Considering the large decline in U.S. exports of goods to China during the first 10 months of 2019 ($16.1 billion or 17.17%) and for some products in 2018 vs. 2017 or 2016, one may expect “commitments” in a variety of products where a return to 2017 levels or significant increases would appear to be manageable. See e.g,. HS 8800, civil aircraft (2019 10 month decline of $5.3 billion in U.S. domestic exports); HS 1201, soybeans (decline 2016-2018 of $11.1 billion); HS 8701, motor vehicles for transporting people (decline 2017-2018 of $3.7 billion); HS 2709 petroleum oils from crude (2019 10 month decline of $2.7 billion); HS 2707, petroleum gases and other gaseous hydrocarbons (2019 10 month decline of $1.3 billion); HS 8708 parts of tractors and motor vehicles (2019 10 month decline of $813 million); HS 7404, copper waste and scrap (2019 10 month decline of $633 million); HS 4407. wood sawn or chipped more than 6 mm thick (2019 10 month decline of $612 million) ; HS 4403, wood in the rough (2019 10 month decline of $504 million); HS 1007, grain sorghum (2019 10 month decline of $403 million).

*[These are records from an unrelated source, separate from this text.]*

When Li$_{2}$AgSb in F$\bar{4}$3m, no. 216 is calculated with WC (remark: doubtful: the gap is so narrow that the bands may be crossed or inverted), the calculated band gap is 0.1 eV.

When Ca$_{2}$SiGeO$_{6}$ in Fm$\bar{3}$m, no. 225 (superlattice period 1 + 1) is calculated with DFT-PBEsol, the ΔH$_{f}$ is -2.7 eV per atom.

We ran PET-OMat-S (machine-learned potential) on YLuNi4Sb2 in P-6m2 (1 + 1 superlattice) and found that its incompressibility is 114 GPa.

When HfZrGe4 in Amm2 (1 + 1 superlattice) is calculated with DFT (r2SCAN), the cell volume per atom is 18 Å³/atom.

We ran rev-vdW-DF2 on an atomically thin sheet of Ag$_{2}$BrI (bilayer, one layer rotated by 180°, I directly above Br) and found that its interlayer binding energy E$_{b}$ of the two sheets is 0.134 J m-2.

When Hf$_{2}$FeIr in Fm$\bar{3}$m, no. 225 is calculated with SevenNet-0 (machine-learned potential), the cell volume per atom is 17 Å³/atom.

We ran DFT (r2SCAN) on Mo$_{2}$AsP in Pmm2, no. 25 (superlattice period 1 + 1) and found that its mass density is 8.078 g/cm^3, its mean NN distance is 2.474 Å, its lattice parameter along the a axis is 3.249 Å, its lattice constant b is 3.283 Å, its lattice parameter c is 5.741 Å and its mean P–neighbor distance (6 nearest neighbors) is 2.461 Å.

We ran PET-OMAD-S (machine-learned potential) on MoWB in P4/nbm (2 + 2 superlattice) and found that its ΔH$_{f}$ is -0.3 eV per atom.

We ran DFT (r2SCAN) on AgAl in P2$_{1}$/m, no. 11 and found that its mean Ag–neighbor distance (6 nearest neighbors) is 2.730 Å.

When Cr$_{2}$Rh in Fd$\bar{3}$m, no. 227 is calculated with PET-OMat-S (machine-learned potential), the ΔH$_{f}$ is 0.0 eV per atom.

We ran DFT (r2SCAN) on MgCo$_{2}$Zn$_{3}$SnSi in P3m1, no. 156 (superlattice period 2 + 2) and found that its mass density is 6.784 g/cm^3, its mean NN distance is 2.480 Å, its lattice parameter along the a axis is 4.099 Å, its lattice parameter c is 16.32 Å, its mean Si–neighbor distance (3 nearest neighbors) is 2.368 Å and its mean Sn–neighbor distance (3 nearest neighbors) is 2.370 Å.

When ScAlSb$_{2}$ in P6$_{3}$mc, no. 186 is calculated with DFT (r2SCAN), the cell volume per atom is 28 Å³/atom.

Other factors, such as existing or available expanded capacity, needs for worker expansion vs. greater utilization of existing workforce, competitiveness of U.S. products, diversion from third countries or from the U.S., will obviously all have some potential effect on whether commitments can be achieved at a micro level if purchase orders are placed.

For services, it is assumed that significant increases to China are possible with liberalized markets in China.

III. Dispute Resolution

The chapter of Dispute Resolution appears to contain consultation processes at “both the principal level and the working level” and procedures for handling disputes with provisions that “allow each party to take proportionate responsive actions” that a party views as appropriate. This chapter is important both for the specifics and timing of the consultation process and the specifics of how disputes will be handled, the timing of such disputes and any parameters on “responsive actions”. At the end of the day, an agreement with China that is not enforceable will lead back to increased tensions in the near future.

IV. Conclusion

The Phase I agreement has the potential to be an important step in the U.S. efforts to establish a more sustainable trade relationship with China. The Administration deserves credit for aggressively pursuing a reset. Breaking the negotiations into phases carries risks as the more difficult issues remain on the table and are very important in terms of long-term viability of the bilateral trade relationship. Not finding solutions in a single agreement will be viewed by many as weakening the chances for achieving a breakthrough on these critical issues that are left for phase 2.

At the same time, the chapter on “Expanding Trade” is highly unorthodox in terms of its (at least temporarily) invoking managed trade to address the hundreds of barriers that have haunted the ability of the U.S. and others to have market-based results in trade with China. Because several decades of efforts to get China to actually operate on market principles have been unsuccessful and because the WTO rules do not address many of China’s economic system distortions, the chapter and underlying commitments that have been made are an experiment is finding a way forward for economic systems that don’t rationally coexist where there are major countries employing each economic system. The next two years will show whether the experiment provides a possible approach to the coexistence of such different systems in a global economy where companies are already operating in both systems.